### Prompt
From the entries below, return only the lines starting at the one that contains "r²SCAN | - | 5.0 | - |" and ending at the one that contains "optical measurement) |", exactly as they stand.

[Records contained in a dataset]
compound & symmetry & measured & functional & calculated minimum direct band gap [eV] \\
\hline
CsSb$_4$O$_6$Cl & P6/mmm & - & DFT-HSE06 & 3.93 \\
Ac$_2$BrF$_5$ & P$\bar{3}$ & - & DFT-r2SCAN & 5.88 \\
Ca$_2$ZrS$_4$ & Cmmm & - & DFT-r2SCAN & 1.91 \\
Rb$_4$SiO$_4$ & P4$_2$/nmc & - & DFT-HSE06 & 4.73 \\
SiNI & Pca2$_1$ & - & DFT-HSE06 & 3.56 \\
GaAlSeS$_2$ & R$\bar{3}$m & - & DFT-HSE06 & 2.81 \\
MgPo & F$\bar{4}$3m & - & DFT-HSE06 & 1.88 \\
PbBr$_2$ & P$\bar{3}$m1 & PbBr2 (Pnma): band gap 4.23 eV (from exciton spectrum) & r²SCAN+rVV10 & 2.88 \\
LiBiO2 & P-3m1 & - & DFT-HSE06 & 3.15 \\
RbMgScF$_6$ & F$\bar{4}$3m & - & DFT-HSE06 & 9.23 \\
LiMgPO$_4$ & Cmcm & - & DFT-r2SCAN & 6.45 \\
rhombohedral BiAlO$_3$ & R3c & - & DFT-HSE06 & 4.14 \\
CuAlGeSe$_4$ & I$\bar{4}$ & - & DFT-HSE06 & 2.18 \\
InAlTeO6 & P312 & - & DFT (LDA) & 2.24 \\
Ga$_2$ZrTeO$_8$ & P2 & - & DFT-HSE06 & 3.90 \\
rhombohedral perovskite LaAlO$_3$ & - & band gap 5.6 eV (perovskite) & r²SCAN+rVV10 & 4.39 \\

Computed values

the (311) SiAs4Se8 surface [F-43m] (top layer a half-occupied layer of Se, then Si and 2 As, from the bulk band edges) was studied in r2SCAN+rVV10, where its valence band maximum below the vacuum level equals 5.27 eV. Within HSE06 hybrid DFT, a Hf_i center in HfMg2O4 [C2/m] is found to have a transition level (4+/3+) above E_v of 3.76 eV, a transition level (4+/3+) below E_c of 1.72 eV, a triple donor level (3+/2+) above E_v of 4.59 eV and a triple donor level (3+/2+) below E_c of 0.89 eV. The Ge_Sr + Sr_Ge antisite pair in orthorhombic distrontium germanide (charge: 0) was studied in r2SCAN meta-GGA, where its E_f (close antisite pair) equals 4.46 eV. 1T-titanium disulfide [P-3m1] was studied in r2SCAN+rVV10, where its d_NN(Ti–S) equals 2.42 Å.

* corundum-type Ga2O3, substitutional Pd on the Ga site (Pd(Ga)): DD-RSH-CAM zero-phonon transition energy for hole capture by the q = 0 defect 3.26 eV, d_FC (hole capture, initial charge state 0) 1.28 eV, average vibrational quantum for hole capture by a center of charge 0 65 meV, lower bound on the electron–phonon coupling strength (Huang–Rhys S) for hole capture at defect charge 0 19.8, classical barrier for nonradiative hole capture in charge state 0 0.77 eV, PL peak position for radiative hole capture by the 0 charge state 1.98 eV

{"formula": "amorphous SiO₂ with a methylated surface, used as a model of SiOCH, having 2.8 Si-CH₃ and 1.4 OH per square nanometer", "case": "reaction acetone → C3H6O(CH3)* (in which the surface's Si-C bond parts, with what it took from the surface in brackets), 1.45 nm² periodic slab model", "xc": "r2SCAN+rVV10", "remark": "one patch of a glass that a learned potential made; the slab may have a lower form", "QTAIM charge of the reacting Si atom at the transition state [e]": 3.22, "QTAIM charge of the reacting O atom at the transition state [e]": -1.37}
{"formula": "Si₃N₄(0001) (β phase) covered by NH₂ at 6.0 per nm² and NH at 6.0 per nm²", "case": "etch step (*N)2(*NH)SiF + H2O(g) → (*N)2SiF(OH)···*NH2 (H2O adding across the Si-N back bond (to *NH)), in-plane supercell area: 1.50 nm2", "xc": "r2SCAN+rVV10", "Bader atomic charge of the reacting silicon atom in the transition-state structure [e]": 3.25, "Bader atomic charge of the reacting nitrogen atom in the transition-state structure [e]": -1.93, "Bader atomic charge of the reacting oxygen atom in the transition-state structure [e]": -1.36, "Bader atomic charge of the reacting hydrogen atom in the transition-state structure [e]": 0.57}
First-principles data

- TaNbCN (P3m1), (112̄0) surface, 4.5 Å film: rev-vdW-DF2 average DOS within approximately ±0.2 eV of the Fermi level 0.675 states/eV per atom
- Ba₂Pt (R3̄m), (112̄0) surface, 13.5 Å film: TM average DOS within approximately ±0.2 eV of the Fermi level 0.662 states/eV per atom
- Au₆Cu₅ (Immm), (001) surface, 17.8 Å film: r2SCAN+SOC average DOS within approximately ±0.2 eV of the Fermi level 0.296 states/eV per atom
- V2MoRu3 (P4/mmm): HSE06 average DOS within approximately ±0.2 eV of the Fermi level 0.759 states/eV per atom
- Mg₅Bi (P6̄2m): HSE06 (remark: doubtful) average DOS within approximately ±0.2 eV of the Fermi level 0.443 states/eV per atom
- TiPt₅, (100) film, about 10 Å thick, with Cu for the outermost Pt: vdW-DF-cx average DOS within approximately ±0.2 eV of the Fermi level 0.698 states/eV per atom
- CoPd₃Ni₃ (R3m), (112̄0) surface, 6.5 Å film: r2SCAN average DOS within approximately ±0.2 eV of the Fermi level 0.830 states/eV per atom, DOS spin polarization near E_F -61.88 %, maximum spin magnetic moment on a single atom 2.149 Bohr magnetons
- Sc₆C₂Bi₃ (I4/mmm), (101) surface, 13.0 Å film: HSE06 average DOS within approximately ±0.2 eV of the Fermi level 0.368 states/eV per atom
- TiWB2 (Pmc21), (010) surface, 13.4 Å film: rev-vdW-DF2 average DOS within approximately ±0.2 eV of the Fermi level 0.397 states/eV per atom
- FeCo₅ (P4/mmm): TM average DOS within approximately ±0.2 eV of the Fermi level 0.891 states/eV per atom, DOS spin polarization near E_F -64.13 %, maximum spin magnetic moment on a single atom 2.484 Bohr magnetons
- Pd5Au4Ag2 (P-1), (100) surface, 14.3 Å film: LDA average DOS within approximately ±0.2 eV of the Fermi level 0.537 states/eV per atom
- TaCrGaC (P-3m1), (11-20) surface, 6.0 Å film: r2SCAN+rVV10 average DOS within approximately ±0.2 eV of the Fermi level 0.436 states/eV per atom, DOS spin polarization near E_F 37.54 %, maximum spin magnetic moment on a single atom 2.565 Bohr magnetons
- YRu₄P₂ (P4₂/mnm), (001) surface, 3.7 Å film: HSE12s average DOS within approximately ±0.2 eV of the Fermi level 0.817 states/eV per atom
- Co₅Ni₂ (C2/m), (001) surface, 5.4 Å film: vdW-DF2 average DOS within approximately ±0.2 eV of the Fermi level 1.283 states/eV per atom, DOS spin polarization near E_F -70.04 %, maximum spin magnetic moment on a single atom 1.891 Bohr magnetons
- IrPt (I4₁/amd), (001) surface, 3.9 Å film: optPBE-vdW (remark: doubtful) average DOS within approximately ±0.2 eV of the Fermi level 1.543 states/eV per atom
- SrN (C2/m), (001) surface, 13.3 Å film: BEEF-vdW average DOS within approximately ±0.2 eV of the Fermi level 0.698 states/eV per atom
Calculated properties

| Formula | Symmetry | Case | Functional | Remark | Calculated bandgap [eV] | lab value |
|---|---|---|---|---|---|---|
| Sn₂SO | - | free-standing 2D crystal | HSE06@PBE | - | 2.0 | - |
| monoclinic TaNbO₅ | P2/m | - | HSE06@PBE | - | 3.8 | - |
| trigonal Mg₂ZnO₃ | P3̄m1 | - | GGA-PBE | - | 2.9 | - |
| hexagonal LiRuN | P6₃mc | - | PBE0 | - | 1.3 | - |
| trigonal Se | P3221 | - | HSEsol | - | 1.0 | band gap = 1.8 eV (hexagonal selenium, quoted experimental value) |
| tetragonal NaMgSb | P4/nmm | - | HSE06@PBE | - | 1.6 | - |
| rhombohedral Li₂NbSbO₆ | R3 | - | PBE0@PBE | - | 5.4 | - |
| orthorhombic ScGaO₃ | Pnma | +1.5% strain along [001], no Poisson relaxation | r²SCAN | - | 4.6 | - |
| rhombohedral K₂CaC₂O₆ | R3̄m | - | vdW-DF-cx | - | 4.5 | - |
| monoclinic Ir₂PdNiSi₄ | Pm | strained +1.5% in shear between [100] and [010] | GGA-PBE | - | 0.0 | - |
| orthorhombic Pb₂ZrGeO₆ | Amm2 | - | HSE06 | - | 3.6 | - |
| tetragonal Sr₂TiSnO₆ | P4/mmm | strained +1.12% in shear between [001] and [100] | GGA-PBEsol | - | 2.9 | - |
| trigonal GaAlN₂ | P3m1 | (0001) plane strained biaxially by +1% | HSE06@PBE | doubtful: the step to a band edge, which was taken from another method's bands, may not hold here | 4.1 | - |
| Li2HOI | Pnma | - | r²SCAN | - | 5.0 | - |
| hexagonal Li₃N | P6/mmm | (0001) plane strained biaxially by -0.5% | r²SCAN | - | 1.5 | unstrained Li3N (hexagonal alpha-Li3N, P6/mmm): band gap = 2.18 eV (single crystal, optical measurement) |
| monoclinic InGaAl₆N₈ | C2/m | - | HSE06@PBE | - | 3.7 | - |
| rhombohedral MgZnO₂ | R3̄m | - | GW (G0W0@PBEsol) | - | 4.6 | Mg0.5Zn0.5O (alloy): band gap = 4.5 eV (film, metastable solid solution) |
| Al₄TeSe₂S | - | free-standing 2D crystal, +1% in-plane uniaxial strain perpendicular to the shortest lattice vector | PBEsol+D3 | - | 1.4 | - |
| orthorhombic Sc₂InAl₂N₅ | Imm2 | Imm2-type order, 37% pairs of dissimilar atoms | MS2 | - | 1.7 | - |
| orthorhombic In₅P₂As₃ | Imm2 | (010) plane strained biaxially by -1% | r²SCAN | - | 0.4 | In5P2As3 (alloy, F-43m): band gap = 0.79 eV (film, 77 K, photoluminescence) |
| rutile-type WO₂ | - | (001) plane strained biaxially by +2.4% | LDA | - | 0.0 | - |
| HfSnSe4 | P-3m1 | - | HSE06 | - | 0.9 | - |
| ZnAl2P2I2 | C2 | -1% biaxial strain in the (001) plane | HSE06@PBE | - | 1.8 | - |
| rhombohedral In₇P₅As₂ | R3m | (0001) plane strained biaxially by +1.5% | PBE+D3(BJ) | doubtful: so small a gap may close between the k-points | 0.0 | - |
| hexagonal K₃Cl₂Br | P6̄m2 | - | HSE06 | - | 5.5 | - |
| 2H-SiC | P63mc | started as wurtzite | GLLB-SC | - | 3.8 | band gap = 3.2 eV (2H) |
| zinc-blende GaAs | F-43m | - | GGA-PBE | - | 0.5 | band gap = 1.4 eV (zincblende) |
| wurtzite SiGe | P6₃mc | - | HSEsol | - | 0.9 | Si0.5Ge0.5 (alloy, amorphous): optical gap = 1.43 eV (film, hydrogenated a-Si,Ge:H, about 50 at.% Ge, magnetron sputtered, Tauc plot) |
| rhombohedral In₄AlP₅ | R3m | - | PBE0 | - | 2.4 | Al0.2In0.8P (P63mc): band gap = 1.8 eV (nanostructure, 300 K, broad cathodoluminescence peak assigned to the shell) |
| orthorhombic ZrNbN₂ | Imma | under uniaxial strain of +1% in the [100] direction | GGA-PBE | - | 0.0 | - |
| In3AlN4 | Pm | +3% biaxial strain in the (001) plane, other dimensions held | HSE06@PBE | - | 1.1 | - |
| NbW₂S₅Se | - | free-standing 2D crystal, +3% uniaxial strain along the shortest lattice vector | GFN1-xTB (tight binding) | - | 0.0 | - |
Simulation summary

* cubic CaF2, substitutional copper impurity at the calcium site: DD-RSH-CAM (remark: this charge state isn't settled) distance from the Cu atom to its nearest neighbour, Ca (charge -4) 2.85 Å, displacement of the Cu atom from the lattice site (charge -4) 1.07 Å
Computed values

| Formula | Space group | System | Functional | Result | experimental value |
|---|---|---|---|---|---|
| CaMn2O8 | P-3m1 | - | LDA+U | cell volume per atom 13.0 Å³ per atom | - |
| NbSbP2O10 | P4mm | - | DFT-PBEsol | cell volume per atom 11.7 Å³ per atom | - |
| Ga2 In1 Ti1 | P4/mmm | - | DFT-r2SCAN | ρ 7.213 g/cm³; mean nearest-neighbour distance 2.885 Å; a-axis length 4.183 Å; c 3.976 Å; In-site bond length averaged over the 12 nearest neighbours 2.910 Å | - |
| CaY2Pt3 | P4/mmm | - | optB88-vdW | cell volume per atom 21.4 Å³ per atom | - |
| C1 Ge1 Si6 | R3m | under uniaxial strain of +2.4% in the [1$\bar{1}$00] direction | r2SCAN+SOC | density of electronic states g(E) within roughly 0.2 eV on either side of the Fermi level 0.036 states/eV per atom | - |
| Nb5 Ni1 | P4/mmm | - | DFT (LDA) | cell volume per atom 16.0 Å³ per atom | Nb5 Ni1 (Fd-3m): volume 16.44 Å³/atom (diffraction) |
| Li7O2Cl3 | I4/mmm | - | DFT-r2SCAN | formation energy -2.01 eV/atom | - |
| Ca1 Co1 Ge2 Ru1 | I$\bar{4}$m2 | - | MACE-MPA-0 (machine-learned potential) | G$_{H}$ 47.47 GPa; Young's modulus (Voigt–Reuss–Hill average) 121.8 GPa; second-order elastic constant C$_{11}$ 149.3 GPa; second-order elastic constant C$_{12}$ 59.42 GPa; second-order elastic constant C$_{13}$ 71.59 GPa; second-order elastic constant C$_{33}$ 137.0 GPa | - |
| 1T-HfSe2 | P-3m1 | -0.8% uniaxial strain along [1-100] | rVV10 | cell volume per atom 25.7 Å³ per atom | - |
| Mg1 S2 Sr1 | P4/mmm | at the lattice parameters of CaMgS$_{2}$ | WC | calculated energy band gap 1.92 eV | - |
| ordered CdS$_{0.6}$Te$_{0.4}$ | I$\bar{4}$m2 | -2.25% [001] uniaxial strain, lateral dimensions fixed | DFT-HSE06 | min. optical phonon freq. at Γ (imag. as negative) 28.96 1/cm | - |
| scheelite-type SrMoO4 | I41/a | - | DFT-PBEsol | min. optical phonon freq. at Γ (imag. as negative) 90.50 1/cm; average lattice thermal conductivity at 300 K 3.002 W m-1 K-1; lattice thermal conductivity perpendicular to the c axis at 300 K 3.127 W m-1 K-1; lattice thermal conductivity in the c direction at 300 K 2.753 W m-1 K-1; average lattice thermal conductivity of the isotopically pure crystal at 300 K 3.037 W m-1 K-1 | thermal conductivity 4.2 W/(m K) (in the basal plane, 300 K), thermal conductivity 0.041 W/(cm K) (scheelite, single crystal, along c) |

DFT results

[HSE] AlSbO3 (Pcca): net magnetization = 0.00 Bohr magnetons per atom
[r²SCAN+rVV10] Bi3LaTe6 (P2_1/m): net magnetization = 0.00 Bohr magnetons per atom
[r²SCAN+rVV10] Y3Bi2Se (P-3m1): net magnetization = 0.00 Bohr magnetons per atom
[GGA-PBEsol] Ca7Sb3N2 (I4/mmm): net magnetization = 0.00 Bohr magnetons per atom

rhombohedral Rb<sub>4</sub>CrPtF<sub>12</sub> [R-3m] by r2SCAN → net magnetic moment μ 0.11 μB per atom
orthorhombic Ru<sub>2</sub>CoNi [Pmm2] by WC → net magnetic moment μ 0.41 μB per atom
cubic KCrH<sub>3</sub> [Pm-3m] by LDA → net magnetic moment μ 0.79 μB per atom
tetragonal Sr<sub>2</sub>IrPdO<sub>6</sub> [I4/m] by revTPSS → net magnetic moment μ 0.26 μB per atom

### Solution for this task
| Li2HOI | Pnma | - | r²SCAN | - | 5.0 | - |
| hexagonal Li₃N | P6/mmm | (0001) plane strained biaxially by -0.5% | r²SCAN | - | 1.5 | unstrained Li3N (hexagonal alpha-Li3N, P6/mmm): band gap = 2.18 eV (single crystal, optical measurement) |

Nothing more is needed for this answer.